Exercise instructions:
• A. According to the blog excerpt on Domain of One's Own, who will moderate the session at Campus Technology's Virtual Leadership Summit?
• B. Decide whether each of these statements agrees with the blog excerpt on Domain of One's Own, answering yes or no and quoting the words that settle it: (i) Jon Udell's talk "The Disruptive Nature of Technology" dates from 2007; (ii) each of the clips taken from that talk lasts roughly ten minutes; (iii) the vision behind Domain of One's Own is limited to the education sphere.

I’ve been preparing a talk that I will be delivering this afternoon for Campus Technology’s Virtual Leadership Summit. Given the session will be moderated by Gardner Campbell, I figured I’d take the opportunity to try and frame out the broader vision behind Domain of One’s Own that goes well beyond the education sphere. In fact, it’s remarkable how much of the vision is encapsulated in Jon Udell‘s 2007 talk “The Disruptive Nature of Technology.” For this presentation I have take seven clips from this talk—each roughly two minutes long. I’ll be using them as a touchstone for various concepts I want to try and demonstrate why it is essential at this moment to be encouraging people (and for the purposes of this talk faculty and students) to take control of the work they do online.

So, in order to both prepare for the talk and “narrate my public agenda”simultaneously, I’m going to link to the seven clips and contextualize each of them as part of a larger narrative centered on  how new methods of instruction can be augmented by an architecture that defines learners and faculty as personalized, connected nodes within the networked world of the web. We’ll see how this goes.

1. The Problem of Coherence

Udell recognizes early on in this talk that despite all the great and magical qualities of the web to connect people and ideas, there remains an enduring issue and one which remains just as problematic six years on: a sense of coherence to the work we do online. In the following clip, Udell frames the issue of coherence in terms of what universities are used to in terms of monolithic IT systems that provide a sense of organization and structure that is anathema to the loosely coupled properties of the web, but endure because they make the interactions and exchanges fairly coherent, but using crude, outdated tools that accrue back to the university system rather than the individuals who actually created within them.

Dataset:
Simulation summary

Formula  Functional  Result
CaF2-type NiSi$_2$(110)/cubic LuMg(110) junction  r2SCAN+rVV10  work of separation per unit area 3.35 J/m^2; shortest nearest-neighbor distance across the interface 2.67 angstrom; contact potential across the interface 0.760 eV
rhombohedral KNdS$_2$(10-14)/tetragonal CdZnTe$_2$(112) [zincblende (110)] junction  r2SCAN+rVV10  work of separation per unit area 0.412 J/m^2; shortest nearest-neighbor distance across the interface 2.62 angstrom; interface dipole (ID) -1.08 eV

YNi$_{2}$In(10$\bar{1}$0) surface (space group P6$_{3}$/mmc), film thickness 3.8 Å / DFT-LDA / work function φ 3.38 eV
Y$_{3}$RuAl$_{3}$Sn$_{2}$(10$\bar{1}$0) surface (space group P$\bar{6}$2m), film thickness 6.2 Å / vdW-DF2 / work function φ 3.43 eV
CrAl$_{4}$, (101)-cut slab, thickness ≈ 12 Å, indexed as {215} in the underlying tetragonal cell / HSE (remark: doubtful) / work function φ 4.12 eV
CoNiCu$_{2}$(11$\bar{2}$0) surface (space group P3m1), film thickness 6.2 Å / HSE / work function φ 4.20 eV
Ti$_{2}$Fe$_{3}$Pt$_{4}$(001) surface (space group C2/m), film thickness 23.0 Å / HISS (remark: doubtful) / work function φ 4.21 eV
Hf6InN (space group R-3), (11-20) surface, 8.4 Å film / optB88-vdW / work function φ 3.78 eV
IrCo$_{2}$Pt(100) surface (space group P4/nmm), film thickness 7.4 Å / GGA-PBEsol / work function φ 5.28 eV
TaPdNiTe3, sheet / vdW-DF-cx / work function φ 4.68 eV
Ba$_{2}$Pd$_{6}$GaAs(11$\bar{2}$0) surface (space group R$\bar{3}$m), film thickness 9.9 Å / GGA-PBEsol / work function φ 3.96 eV
LaAuSn(11$\bar{2}$0) surface (space group P6$_{3}$mc), film thickness 9.5 Å / HSE / work function φ 3.41 eV
LaYAg$_{2}$(110) surface (space group Fm$\bar{3}$m), film thickness 10.4 Å / r2SCAN+SOC / work function φ 3.01 eV
plattnerite (PbO$_{2}$), (001) surface plane, film thickness 6.8 Å / GGA-PBEsol / work function φ 6.50 eV
Ni$_{5}$Ge(100) surface (space group C2/m), film thickness 3.7 Å / r2SCAN+rVV10 / work function φ 4.13 eV
BaMg$_{2}$AuSi(100) surface (space group I4mm), film thickness 6.8 Å / rMS-RPBEl / work function φ 3.31 eV
Zr$_{3}$Ti$_{2}$Zn, (110)-cut slab, approx. thickness 9 Å, Mn instead of the outermost Ti / GGA-PBEsol / work function φ 3.54 eV
Hf3TiBi2P2 (space group P3m1), (11-20) surface, 7.5 Å film / r²SCAN / work function φ 4.16 eV
TiNb$_{4}$(110) surface (space group C2/m), film thickness 13.0 Å / GGA-PBEsol / work function φ 4.12 eV
Ca$_{2}$YGa$_{6}$(10$\bar{1}$0) surface (space group P6/mmm), film thickness 12.7 Å / r²SCAN / work function φ 4.14 eV
Ir8Pt (space group I4/mmm), (101) surface, 13.9 Å film / r²SCAN / work function φ 5.29 eV
MoVSe2Te2 (space group Pm), sheet, 2 layers / v2-sregTM (remark: doubtful) / work function φ 5.25 eV
Y$_{2}$ScGe$_{2}$(100) surface (space group P4/mbm), film thickness 3.6 Å / r2SCAN+SOC / work function φ 3.03 eV
YTe$_{2}$, (100)-cut slab, with a thickness of about 11 Å / BEEF-vdW / work function φ 5.34 eV
Mn$_{2}$CoAl(110) surface (space group P4mm), film thickness 4.0 Å / PBEsol+SOC / work function φ 4.51 eV
SrGaBi(110) surface (space group Pnma), film thickness 8.4 Å / vdW-DF3-opt1 / work function φ 3.60 eV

Task results:
• A. Gardner Campbell will moderate the session.

• B. (i) Yes: "2007 talk". (ii) No: "each roughly two minutes long". (iii) No: "goes well beyond the education sphere".